You Can Have All Gelt The World, But It’s Worthless Without Family.

As a fully assimilated North American Jew my version of Hanukkah is very much rooted in potato latkes, cheap chocolate wrapped in gold foil and cash… cold hard cash. But mostly latkes. My Grandpa Uzi had a special way of making them, the potato has to be shredded just so, every ingredient combined made the world’s best latke but mostly, as you know, his not-so-secret ingredient was love. If he had a latke stand instead of a TV fixing business it would say, “Over 1 Billion Served…Oy” His latkes were that good.

When I was younger, growing up in Brighton, Hanukkah was the biggest celebration of the year. My immediate family lived in a group of buildings called Warbasse. Mom, Dad, Ethan and I in building one; Grandma Ester and Grandpa Uzi (Aunt Roz and Uncle Lenny until they moved out… to building three) in building two, Grandma Ruth in building four and my best friend Hali and her family in building five. Warbasse was across the street from Trump Village, Trump Village was across from my elementary school and P.S. 100 was across the street from the boardwalk, beach and Atlantic Ocean respectively.

During the holidays, when you passed Warbasse and Trump Village on the Belt Parkway you could count the number of Christmas lights on terraces and would easily go cross-eyed from the orang-bulbed electric menorah’s. It was, in short, pretty fuc*ing Jewish. After all, this is the neighborhood that gave the world Woody Allen, Mel Brooks, The Neil’s: Neil Sedaka, Neil Diamond and Neil Simon the fodder and neuroses are endless.

The first night of Hanukkah was always the most important for my brother and I. Traditionally, Jews spread out the present (or gelt) giving over eight days, one present each night. For the first sixteen years of my life, Ethan and I were the only children in the Rosenduft family and we were given all of our presents at that Hanukkah party in building two. There was a large network of friends; a chosen family Grandma and Grandpa had assembled. Other survivors, people they had met in Israel or soon after arriving in America. This was our congregation. My Grandfather was never a member of a temple; he’d sooner join a gym (which he did). As a family we never paid to be part of the religion, my parents don’t believe in paying for G-d if you have him in your heart.

We knew we were Jews because of what grandpa had gone through at Auschwitz, we knew he survived and that is why we were in Brooklyn. The star of David meant just as much to me as the A-5704 tattoo on Grandpa Uzi’s forearm. Both meant Jew. He always wore a short- sleeved oxford, always; I don’t ever remember him in anything otherwise, it was for people to see.

My Great-grandfather Eliazer (my Dad’s middle name) had a factory in Koln, Germany. As far as I know Rosenduft’s were wealthy people. There was a house in the center of town with a factory not far away, it was also inferred that they were left alone for the most part until the very end, when the Nazi’s came in and took everyone. My Great-Uncle Gustav was sent to England where he met my Great-Aunt Ilsa who was on the kinder-transport. This is how I wound up with British family, my second cousins Tara and Keri, who are 7 and 5 years older than me respectively were like older siblings with cool accents.

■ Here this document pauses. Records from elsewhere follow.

O 3.436 7.348 12.108
O 3.435 12.233 12.108
O 3.435 17.118 12.108
O 1.456 0.042 12.491
O 1.456 4.927 12.491
O 1.456 9.812 12.491
O 1.456 14.697 12.491
Ta 2.67 1.155 13.325
Y 5.202 3.614 13.33
Ta 2.67 6.04 13.325
Y 5.202 8.499 13.33
Ta 2.67 10.925 13.325
Y 5.202 13.383 13.33
Ta 2.67 15.81 13.325
Y 5.202 18.268 13.33
O 1.446 2.294 14.147
O 1.446 7.179 14.147
O 1.446 12.064 14.147
O 1.446 16.948 14.147
O 3.396 4.749 14.609
O 3.396 9.634 14.609
O 3.396 14.518 14.609
O 3.396 19.403 14.609
O 4.074 2.18 14.716
O 4.074 7.065 14.716
O 4.074 11.95 14.716
O 4.074 16.834 14.716
O 0.548 4.633 15.177
O 0.548 9.518 15.177
O 0.548 14.403 15.177
O 0.548 19.288 15.177
Ta 4.799 0.888 15.998
Y 2.264 3.315 15.996
Ta 4.799 5.772 15.998
Y 2.264 8.2 15.996
Ta 4.799 10.657 15.998
Y 2.264 13.084 15.996
Ta 4.799 15.542 15.998
Y 2.264 17.969 15.996
O 0.538 2.002 16.833
O 0.538 6.887 16.833
O 0.538 11.772 16.833
O 0.538 16.657 16.833
O 4.094 4.47 17.29
O 4.094 9.355 17.29
O 4.094 14.239 17.29
O 4.094 19.124 17.29
O 3.373 1.884 17.385
O 3.373 6.769 17.385
O 3.373 11.654 17.385
O 3.373 16.539 17.385
O 1.456 4.352 17.841
O 1.456 9.237 17.841
O 1.456 14.121 17.841
O 1.456 19.006 17.841
Ta 2.67 0.58 18.676
Y 5.202 3.039 18.68
Ta 2.67 5.465 18.676
Y 5.202 7.923 18.68
Ta 2.67 10.35 18.676
Y 5.202 12.808 18.68
Ta 2.67 15.235 18.676
Y 5.202 17.693 18.68
O 1.446 1.719 19.497
O 1.446 6.604 19.497
O 1.446 11.488 19.497
O 1.446 16.373 19.497
O 3.441 4.168 19.89
O 3.441 9.053 19.89
O 3.441 13.938 19.89
O 3.441 18.823 19.89
O 4.063 1.62 20.132
O 4.063 6.505 20.132
O 4.063 11.39 20.132
O 4.063 16.274 20.132
O 0.621 4.103 20.505
O 0.621 8.988 20.505
O 0.621 13.872 20.505
O 0.621 18.757 20.505
Ta 4.864 0.315 21.341
Ta 4.864 5.2 21.341
Ta 4.864 10.085 21.341
Ta 4.864 14.97 21.341
Y 2.297 2.768 21.365
Y 2.297 7.653 21.365
Y 2.297 12.538 21.365
Y 2.297 17.422 21.365
O 0.59 1.438 22.232
O 0.59 6.323 22.232
O 0.59 11.208 22.232
O 0.59 16.093 22.232
O 4.032 3.904 22.443
O 4.032 8.789 22.443
O 4.032 13.674 22.443
O 4.032 18.558 22.443
O 3.456 1.429 22.959
O 3.456 6.314 22.959
O 3.456 11.199 22.959
O 3.456 16.084 22.959
O 1.391 3.766 23.265
O 1.391 8.651 23.265
O 1.391 13.536 23.265
O 1.391 18.42 23.265
Y 5.167 2.614 24.019
Y 5.167 7.498 24.019
Y 5.167 12.383 24.019
Y 5.167 17.268 24.019
Ta 2.507 0.161 24.07
Ta 2.507 5.046 24.07
Ta 2.507 9.931 24.07
Ta 2.507 14.816 24.07
O 1.299 1.213 24.974
O 1.299 6.098 24.974
O 1.299 10.982 24.974
O 1.299 15.867 24.974
O 3.759 4.158 25.092
O 3.759 9.043 25.092
O 3.759 13.927 25.092
O 3.759 18.812 25.092

The interface (32 Bi, 16 Mo, 208 O, 28 Ta and 28 Y atoms), relaxed in r2SCAN+rVV10:
312
Lattice="5.4732 0 0 0 19.5393 0 0 0 51.84" pbc="T T F"
O 0.053 4.756 6.511
O 3.949 7.05 6.705
Bi 0.393 9.632 7.176
Mo 5.235 6.16 7.444
O 0.997 7.616 7.423
Bi 0.252 2.236 8.4
O 0.563 13.895 8.384
O 1.814 5.393 8.596
O 1.804 10.002 8.59
O 3.712 3.267 8.655
O 1.604 0.465 8.828
O 4.542 9.585 8.76
O 4.474 0.601 8.913
O 4.536 5.757 9.069
Bi 2.831 8.184 9.165
Bi 0.222 18.354 9.177
O 3.888 15.178 9.476
Mo 2.758 4.421 9.679
Mo 5.296 14.213 9.882
O 1.367 3.258 10.175
Bi 2.857 0.572 10.625
O 1.827 13.014 10.619
Bi 5.406 10.252 10.732
O 4.615 12.747 10.742
O 1.609 18.23 10.877
O 4.365 18.286 10.893
O 1.493 8.42 10.963
O 0.664 15.398 11.043
O 2.952 5.499 11.12
O 4.227 8.393 11.082
O 4.144 3.149 11.196
O 0.559 1.127 11.457
O 3.229 10.775 11.512
Bi 2.798 16.29 11.474
Bi 0.072 6.602 11.557
Mo 2.772 12.544 11.969
Mo 0.07 2.737 12.17
O 3.346 14.204 12.619
O 0.607 4.431 12.681
Bi 2.738 8.821 12.783
Bi 0.043 18.538 12.771
O 0.512 9.777 13.119
O 2.032 2.37 13.226
O 1.545 6.947 13.245
O 1.467 12.21 13.156
O 3.339 19.484 13.161
O 4.282 6.89 13.328
O 1.613 16.672 13.323
O 4.35 16.717 13.258
O 4.769 2.103 13.622
Bi 2.755 5.149 13.604
Bi 0.076 14.911 13.622
O 4.203 11.834 13.712
Mo 2.839 1.269 14.364
Mo 0.102 11.001 14.453
O 1.467 0.436 15.105
Bi 0.018 7.121 15.213
O 2.032 10.167 15.196
Bi 2.813 16.898 15.196
O 1.545 5.38 15.489
O 4.35 15.137 15.494
O 4.282 5.323 15.573
O 4.769 9.899 15.591
O 1.613 15.092 15.559
O 4.203 0.06 15.661
O 3.249 2.493 15.698
O 0.602 12.325 15.656
O 0.602 17.612 15.929
O 3.249 7.827 16.002
Bi 2.813 13.271 16.046
Bi 0.018 3.487 16.059
Mo 2.839 9.52 16.642
Mo 0.102 19.221 16.71
O 0.512 1.376 17.349
Bi 2.755 5.715 17.292
Bi 0.076 15.471 17.305
O 3.339 11.13 17.423
O 0.512 6.71 17.653
O 1.467 9.142 17.69
O 3.339 16.417 17.695
O 1.545 3.879 17.779
O 4.35 13.649 17.792
O 2.032 18.842 17.76
O 4.282 3.823 17.863
O 1.613 13.605 17.858
Bi 2.755 2.081 18.138
O 4.203 8.766 18.246
Bi 0.076 11.844 18.156
O 4.769 18.575 18.156
Mo 2.839 17.741 18.898
Mo 0.102 7.933 18.987
O 1.467 16.908 19.639
Bi 0.018 4.054 19.747
O 2.032 7.099 19.73
Bi 2.813 13.831 19.73
O 1.545 2.312 20.023
O 4.35 12.069 20.028
O 4.301 2.227 20.051
O 0.654 9.292 20.137
O 1.653 12.024 20.144
O 4.744 6.903 20.163
O 4.199 16.471 20.196
O 3.282 18.971 20.192
O 3.264 4.71 20.336
Bi 0.052 0.388 20.445
Bi 2.762 10.191 20.596
O 0.702 14.528 20.689
Mo 2.761 6.29 21.134
Mo 0.017 16.119 21.386
Bi 2.811 2.512 21.818
O 0.522 17.829 21.843
O 1.302 5.747 21.922
Bi 0.096 12.372 21.911
O 1.6 0.682 22.214
O 4.342 0.707 22.224
O 3.153 7.736 22.28
O 1.626 10.634 22.441
O 4.333 10.551 22.434
O 0.443 3.383 22.45
Bi 2.721 18.277 22.529
O 4.019 5.361 22.66
O 4.582 15.604 22.735
Bi 0.227 8.595 22.93
O 1.854 15.72 22.895
O 3.419 13.213 23.276
Mo 5.452 4.803 23.545
Bi 0.099 0.845 23.968
Mo 2.313 14.424 24.049
O 0.434 6.494 24.218
Bi 3.024 10.748 24.161
O 0.908 13.417 24.225
O 1.524 18.613 24.366
O 4.265 18.679 24.387
O 3.154 1.794 24.543
O 1.904 4.277 24.467
O 1.716 8.967 24.515
O 4.349 8.962 24.558
Bi 3.001 7.298 24.713
O 4.639 3.959 24.85
Mo 2.661 3.192 25.641
O 2.689 15.035 25.692
Bi 2.891 19.241 25.767
O 1.289 2.361 26.383
O 3.128 4.549 26.935
O 3.338 7.727 27.034
O 3.8 2.185 27.103
O 3.42 12.209 27.068
O 3.4 17.46 27.134
O 0.322 14.235 27.198
O 0.374 9.558 27.286
O 0.294 19.247 27.266
O 0.374 4.755 27.431
Y 2 15.597 27.904
Ta 4.619 3.638 28.142
Ta 4.597 13.21 28.112
Ta 4.665 8.482 28.161
Y 1.993 10.862 28.234
Y 1.897 1.218 28.326
Y 2.072 5.957 28.277
Ta 4.69 18.193 28.305
O 0.382 16.836 28.838
O 0.304 7.208 28.927
O 0.307 12.027 28.97
O 0.278 2.429 29.108
O 3.688 14.57 29.15
O 3.76 9.733 29.309
O 3.712 19.481 29.39
O 3.815 4.784 29.502
O 3.097 2.449 29.734
O 3.203 7.348 29.73
O 3.176 12.201 29.748
O 3.265 17.069 29.74
O 1.113 14.56 29.912
O 1.14 9.72 30.015
O 1.054 19.392 29.963
O 1.208 4.946 30.092
Ta 2.33 13.509 30.846
Y 4.933 15.904 30.803
Y 4.875 1.325 30.873
Ta 2.356 3.742 30.926
Y 4.919 6.197 30.872
Ta 2.37 8.608 30.889
Y 4.902 11.079 30.876
Ta 2.385 18.346 30.854
O 1.118 2.625 31.743
O 1.139 7.514 31.716
O 1.126 12.395 31.705
O 1.148 17.217 31.656
O 3.133 14.811 32.049
O 3.096 0.133 32.103
O 3.134 9.931 32.102
O 3.135 5.037 32.173
O 3.759 2.698 32.318
O 3.767 7.598 32.314
O 3.767 12.477 32.328
O 3.783 17.353 32.308
O 0.267 0.241 32.709
O 0.267 5.126 32.709
O 0.267 10.011 32.709
O 0.267 14.896 32.709
Y 1.995 1.554 33.548
Ta 4.526 4.013 33.544
Y 1.995 6.439 33.548
Ta 4.526 8.898 33.544
Y 1.995 11.324 33.548
Ta 4.526 13.782 33.544
Y 1.995 16.209 33.548
Ta 4.526 18.667 33.544
O 0.277 2.874 34.365
O 0.277 7.759 34.365
O 0.277 12.644 34.365
O 0.277 17.529 34.365
O 3.8 0.419 34.827
O 3.8 5.304 34.827
O 3.8 10.189 34.827
O 3.8 15.074 34.827
O 3.122 2.988 34.934
O 3.122 7.873 34.934
O 3.122 12.758 34.934
O 3.122 17.643 34.934
O 1.175 0.535 35.395
O 1.175 5.42 35.395
O 1.175 10.305 35.395
O 1.175 15.19 35.395
Y 4.932 1.853 36.214
Ta 2.397 4.281 36.216
Y 4.932 6.738 36.214
Ta 2.397 9.165 36.216
Y 4.932 11.623 36.214
Ta 2.397 14.05 36.216
Y 4.932 16.508 36.214
Ta 2.397 18.935 36.216
O 1.185 3.166 37.051
O 1.185 8.05 37.051
O 1.185 12.935 37.051
O 1.185 17.82 37.051
O 3.102 0.698 37.508
O 3.102 5.583 37.508
O 3.102 10.468 37.508
O 3.102 15.353 37.508
O 3.824 3.284 37.603
O 3.824 8.169 37.603
O 3.824 13.054 37.603
O 3.824 17.939 37.603
O 0.267 0.816 38.059
O 0.267 5.701 38.059
O 0.267 10.586 38.059
O 0.267 15.471 38.059
Y 1.995 2.13 38.898
Ta 4.526 4.588 38.894
Y 1.995 7.014 38.898
Ta 4.526 9.473 38.894
Y 1.995 11.899 38.898
Ta 4.526 14.357 38.894
Y 1.995 16.784 38.898
Ta 4.526 19.242 38.894
O 0.277 3.449 39.715
O 0.277 8.334 39.715
O 0.277 13.219 39.715
O 0.277 18.104 39.715
O 3.755 1 40.108
O 3.755 5.885 40.108
O 3.755 10.77 40.108
O 3.755 15.654 40.108
O 3.134 3.548 40.35
O 3.134 8.433 40.35
O 3.134 13.318 40.35
O 3.134 18.203 40.35
O 1.102 1.066 40.723
O 1.102 5.95 40.723
O 1.102 10.835 40.723
O 1.102 15.72 40.723
Y 4.899 2.4 41.583
Ta 2.333 4.853 41.559
Y 4.899 7.285 41.583
Ta 2.333 9.738 41.559
Y 4.899 12.17 41.583
Ta 2.333 14.623 41.559
Y 4.899 17.055 41.583
Ta 2.333 19.508 41.559
O 1.133 3.73 42.45
O 1.133 8.614 42.45
O 1.133 13.499 42.45
O 1.133 18.384 42.45
O 3.164 1.264 42.661
O 3.164 6.149 42.661
O 3.164 11.034 42.661
O 3.164 15.919 42.661
O 3.74 3.739 43.177
O 3.74 8.624 43.177
O 3.74 13.508 43.177
O 3.74 18.393 43.177
O 0.332 1.402 43.483
O 0.332 6.287 43.483
O 0.332 11.172 43.483
O 0.332 16.057 43.483
Y 2.029 2.555 44.237
Y 2.029 7.439 44.237
Y 2.029 12.324 44.237
Y 2.029 17.209 44.237
Ta 4.689 0.122 44.288
Ta 4.689 5.007 44.288
Ta 4.689 9.892 44.288
Ta 4.689 14.777 44.288
O 0.424 3.955 45.192
O 0.424 8.84 45.192
O 0.424 13.725 45.192
O 0.424 18.61 45.192
O 3.438 1.01 45.31
O 3.438 5.895 45.31
O 3.438 10.78 45.31
O 3.438 15.665 45.31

My cousin Tara was taking me to places like Soho House when I was a teenager, passing Steven Fry playing a game of cards during the height of my obsession with Emma Thompson and watching Damon Albarn and Graham Coxon play a game of snooker while I was quietly sipping chandy’s in a corner were formative moments in my adolescent life. When I would visit during my spring breaks in college, Tara would tell servers that I was a food editor at the Village Voice and we would get complimentary appetizers, she would take me to theatre and BBC radio recordings. My cousin Keri would take me to Camden town on weekends and we’d go shopping for DM’s.

When I was fourteen, my Grandmother and Grandfather took my brother and I on a tour of the British Isles. We spent the summer exploring England, Ireland, Scotland and Wales and finished out the summer with our family in the Northwest part of London called Southgate. They wanted us to have one strong memory of something we did together, Ethan was only 11 at the time, we were just babies and yet the same age that my grandfather and his siblings were when they were separated from my great-grandparents.

The tour stopped in Edinburgh during the famed Edinburgh Military Tattoo. A military tattoo originally started when the British were fighting in the low lands, they would send out drummers to signal soldiers that it was time to stop drinking and return to the barracks. In modern inception, the Edinburgh Military Tattoo is held every August on the Esplanade of Edinburgh Castle and is the centerpiece of The Edinburgh Festival. Essentially it’s a concert with lots of bagpipes that celebrate HRH military bands. What I’m getting at is the city is really crowded and the only way to get to the Edinburgh Castle is to walk up through the old city, a winding network of ancient cobblestone roads. We were travelling on a tour bus with about 50 other folks. Ethan and I were the only children; in fact, this was a tour that was specifically designed for older folks. There were two other women; “best friends” who were in their late-30s and everyone else was over 50. The tattoo was a highlight of this three-week tour. Our group was seated together but when the last lone piper bagged his way through “Amazing Grace”, the lights came up and we were to make our way back to the tour bus on our own. Down the windy ancient streets of the old city amidst thousands of other tourists.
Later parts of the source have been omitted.